■ About this exercise: Please reproduce all of the lines below, word for word and in full.

■ Exercise data:
★ ★ ★ ★ ★
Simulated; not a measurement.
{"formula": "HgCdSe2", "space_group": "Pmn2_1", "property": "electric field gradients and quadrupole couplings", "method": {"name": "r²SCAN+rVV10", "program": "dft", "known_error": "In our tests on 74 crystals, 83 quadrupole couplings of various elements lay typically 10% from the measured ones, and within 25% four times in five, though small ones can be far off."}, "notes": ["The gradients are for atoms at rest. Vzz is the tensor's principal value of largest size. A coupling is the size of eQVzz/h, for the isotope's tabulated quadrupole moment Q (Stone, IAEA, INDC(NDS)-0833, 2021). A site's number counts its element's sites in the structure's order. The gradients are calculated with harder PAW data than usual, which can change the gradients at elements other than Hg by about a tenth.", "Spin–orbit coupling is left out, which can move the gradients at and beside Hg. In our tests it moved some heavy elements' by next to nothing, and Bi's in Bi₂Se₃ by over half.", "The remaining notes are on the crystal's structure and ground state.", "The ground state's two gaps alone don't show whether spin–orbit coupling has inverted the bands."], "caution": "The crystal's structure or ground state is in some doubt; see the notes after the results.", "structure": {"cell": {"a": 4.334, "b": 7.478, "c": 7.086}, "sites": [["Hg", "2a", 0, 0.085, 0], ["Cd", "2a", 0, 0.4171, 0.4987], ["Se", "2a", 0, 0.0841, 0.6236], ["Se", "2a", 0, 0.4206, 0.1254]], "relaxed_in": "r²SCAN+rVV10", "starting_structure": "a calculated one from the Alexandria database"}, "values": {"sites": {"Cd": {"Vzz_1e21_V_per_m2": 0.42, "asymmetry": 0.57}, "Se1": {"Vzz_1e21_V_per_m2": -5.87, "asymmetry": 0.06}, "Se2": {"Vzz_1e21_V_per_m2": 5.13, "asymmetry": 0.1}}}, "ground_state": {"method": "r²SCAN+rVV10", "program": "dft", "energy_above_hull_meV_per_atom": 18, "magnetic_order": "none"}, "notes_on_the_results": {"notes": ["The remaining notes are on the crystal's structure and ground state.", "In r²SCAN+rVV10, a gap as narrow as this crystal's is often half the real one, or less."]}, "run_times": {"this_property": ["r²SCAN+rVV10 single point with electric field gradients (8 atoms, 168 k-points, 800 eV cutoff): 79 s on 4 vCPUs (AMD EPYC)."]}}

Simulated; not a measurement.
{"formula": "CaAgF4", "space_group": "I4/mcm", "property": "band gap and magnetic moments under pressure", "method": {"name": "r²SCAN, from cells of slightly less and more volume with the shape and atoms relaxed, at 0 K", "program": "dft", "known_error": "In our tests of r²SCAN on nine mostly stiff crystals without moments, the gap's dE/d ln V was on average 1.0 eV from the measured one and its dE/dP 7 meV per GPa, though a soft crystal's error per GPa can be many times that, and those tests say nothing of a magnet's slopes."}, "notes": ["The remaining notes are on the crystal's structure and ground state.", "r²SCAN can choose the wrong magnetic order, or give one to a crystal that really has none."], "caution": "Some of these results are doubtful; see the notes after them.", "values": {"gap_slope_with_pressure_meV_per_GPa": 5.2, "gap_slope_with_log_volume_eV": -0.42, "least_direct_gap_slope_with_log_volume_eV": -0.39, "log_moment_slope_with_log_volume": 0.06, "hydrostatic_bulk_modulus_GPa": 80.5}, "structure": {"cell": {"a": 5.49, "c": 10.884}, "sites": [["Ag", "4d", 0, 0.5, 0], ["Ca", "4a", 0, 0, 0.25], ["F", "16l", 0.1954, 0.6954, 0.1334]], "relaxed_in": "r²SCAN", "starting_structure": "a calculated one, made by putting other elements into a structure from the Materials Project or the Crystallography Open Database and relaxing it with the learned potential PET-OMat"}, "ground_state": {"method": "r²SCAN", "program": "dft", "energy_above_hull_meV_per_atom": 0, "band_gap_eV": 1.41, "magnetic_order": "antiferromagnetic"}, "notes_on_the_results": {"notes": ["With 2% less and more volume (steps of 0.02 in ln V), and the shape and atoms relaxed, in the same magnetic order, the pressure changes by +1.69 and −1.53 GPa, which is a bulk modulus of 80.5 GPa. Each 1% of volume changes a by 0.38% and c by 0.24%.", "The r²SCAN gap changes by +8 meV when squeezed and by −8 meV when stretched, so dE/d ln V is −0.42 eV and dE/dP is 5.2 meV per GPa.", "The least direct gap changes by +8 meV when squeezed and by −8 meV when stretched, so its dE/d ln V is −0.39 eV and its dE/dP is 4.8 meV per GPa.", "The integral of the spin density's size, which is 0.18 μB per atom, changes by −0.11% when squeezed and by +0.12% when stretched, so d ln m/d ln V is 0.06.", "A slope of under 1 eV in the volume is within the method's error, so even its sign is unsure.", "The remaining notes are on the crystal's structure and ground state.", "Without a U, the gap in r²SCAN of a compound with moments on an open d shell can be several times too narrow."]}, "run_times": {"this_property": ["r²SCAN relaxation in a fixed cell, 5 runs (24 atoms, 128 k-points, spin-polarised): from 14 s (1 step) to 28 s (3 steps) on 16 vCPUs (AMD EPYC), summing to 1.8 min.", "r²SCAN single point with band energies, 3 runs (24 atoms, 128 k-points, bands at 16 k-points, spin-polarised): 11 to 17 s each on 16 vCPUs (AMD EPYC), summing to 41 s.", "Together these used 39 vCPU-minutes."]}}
★ ★ ★ ★ ★
■ Problem solution:
Simulated; not a measurement.
{"formula": "HgCdSe2", "space_group": "Pmn2_1", "property": "electric field gradients and quadrupole couplings", "method": {"name": "r²SCAN+rVV10", "program": "dft", "known_error": "In our tests on 74 crystals, 83 quadrupole couplings of various elements lay typically 10% from the measured ones, and within 25% four times in five, though small ones can be far off."}, "notes": ["The gradients are for atoms at rest. Vzz is the tensor's principal value of largest size. A coupling is the size of eQVzz/h, for the isotope's tabulated quadrupole moment Q (Stone, IAEA, INDC(NDS)-0833, 2021). A site's number counts its element's sites in the structure's order. The gradients are calculated with harder PAW data than usual, which can change the gradients at elements other than Hg by about a tenth.", "Spin–orbit coupling is left out, which can move the gradients at and beside Hg. In our tests it moved some heavy elements' by next to nothing, and Bi's in Bi₂Se₃ by over half.", "The remaining notes are on the crystal's structure and ground state.", "The ground state's two gaps alone don't show whether spin–orbit coupling has inverted the bands."], "caution": "The crystal's structure or ground state is in some doubt; see the notes after the results.", "structure": {"cell": {"a": 4.334, "b": 7.478, "c": 7.086}, "sites": [["Hg", "2a", 0, 0.085, 0], ["Cd", "2a", 0, 0.4171, 0.4987], ["Se", "2a", 0, 0.0841, 0.6236], ["Se", "2a", 0, 0.4206, 0.1254]], "relaxed_in": "r²SCAN+rVV10", "starting_structure": "a calculated one from the Alexandria database"}, "values": {"sites": {"Cd": {"Vzz_1e21_V_per_m2": 0.42, "asymmetry": 0.57}, "Se1": {"Vzz_1e21_V_per_m2": -5.87, "asymmetry": 0.06}, "Se2": {"Vzz_1e21_V_per_m2": 5.13, "asymmetry": 0.1}}}, "ground_state": {"method": "r²SCAN+rVV10", "program": "dft", "energy_above_hull_meV_per_atom": 18, "magnetic_order": "none"}, "notes_on_the_results": {"notes": ["The remaining notes are on the crystal's structure and ground state.", "In r²SCAN+rVV10, a gap as narrow as this crystal's is often half the real one, or less."]}, "run_times": {"this_property": ["r²SCAN+rVV10 single point with electric field gradients (8 atoms, 168 k-points, 800 eV cutoff): 79 s on 4 vCPUs (AMD EPYC)."]}}

Simulated; not a measurement.
{"formula": "CaAgF4", "space_group": "I4/mcm", "property": "band gap and magnetic moments under pressure", "method": {"name": "r²SCAN, from cells of slightly less and more volume with the shape and atoms relaxed, at 0 K", "program": "dft", "known_error": "In our tests of r²SCAN on nine mostly stiff crystals without moments, the gap's dE/d ln V was on average 1.0 eV from the measured one and its dE/dP 7 meV per GPa, though a soft crystal's error per GPa can be many times that, and those tests say nothing of a magnet's slopes."}, "notes": ["The remaining notes are on the crystal's structure and ground state.", "r²SCAN can choose the wrong magnetic order, or give one to a crystal that really has none."], "caution": "Some of these results are doubtful; see the notes after them.", "values": {"gap_slope_with_pressure_meV_per_GPa": 5.2, "gap_slope_with_log_volume_eV": -0.42, "least_direct_gap_slope_with_log_volume_eV": -0.39, "log_moment_slope_with_log_volume": 0.06, "hydrostatic_bulk_modulus_GPa": 80.5}, "structure": {"cell": {"a": 5.49, "c": 10.884}, "sites": [["Ag", "4d", 0, 0.5, 0], ["Ca", "4a", 0, 0, 0.25], ["F", "16l", 0.1954, 0.6954, 0.1334]], "relaxed_in": "r²SCAN", "starting_structure": "a calculated one, made by putting other elements into a structure from the Materials Project or the Crystallography Open Database and relaxing it with the learned potential PET-OMat"}, "ground_state": {"method": "r²SCAN", "program": "dft", "energy_above_hull_meV_per_atom": 0, "band_gap_eV": 1.41, "magnetic_order": "antiferromagnetic"}, "notes_on_the_results": {"notes": ["With 2% less and more volume (steps of 0.02 in ln V), and the shape and atoms relaxed, in the same magnetic order, the pressure changes by +1.69 and −1.53 GPa, which is a bulk modulus of 80.5 GPa. Each 1% of volume changes a by 0.38% and c by 0.24%.", "The r²SCAN gap changes by +8 meV when squeezed and by −8 meV when stretched, so dE/d ln V is −0.42 eV and dE/dP is 5.2 meV per GPa.", "The least direct gap changes by +8 meV when squeezed and by −8 meV when stretched, so its dE/d ln V is −0.39 eV and its dE/dP is 4.8 meV per GPa.", "The integral of the spin density's size, which is 0.18 μB per atom, changes by −0.11% when squeezed and by +0.12% when stretched, so d ln m/d ln V is 0.06.", "A slope of under 1 eV in the volume is within the method's error, so even its sign is unsure.", "The remaining notes are on the crystal's structure and ground state.", "Without a U, the gap in r²SCAN of a compound with moments on an open d shell can be several times too narrow."]}, "run_times": {"this_property": ["r²SCAN relaxation in a fixed cell, 5 runs (24 atoms, 128 k-points, spin-polarised): from 14 s (1 step) to 28 s (3 steps) on 16 vCPUs (AMD EPYC), summing to 1.8 min.", "r²SCAN single point with band energies, 3 runs (24 atoms, 128 k-points, bands at 16 k-points, spin-polarised): 11 to 17 s each on 16 vCPUs (AMD EPYC), summing to 41 s.", "Together these used 39 vCPU-minutes."]}}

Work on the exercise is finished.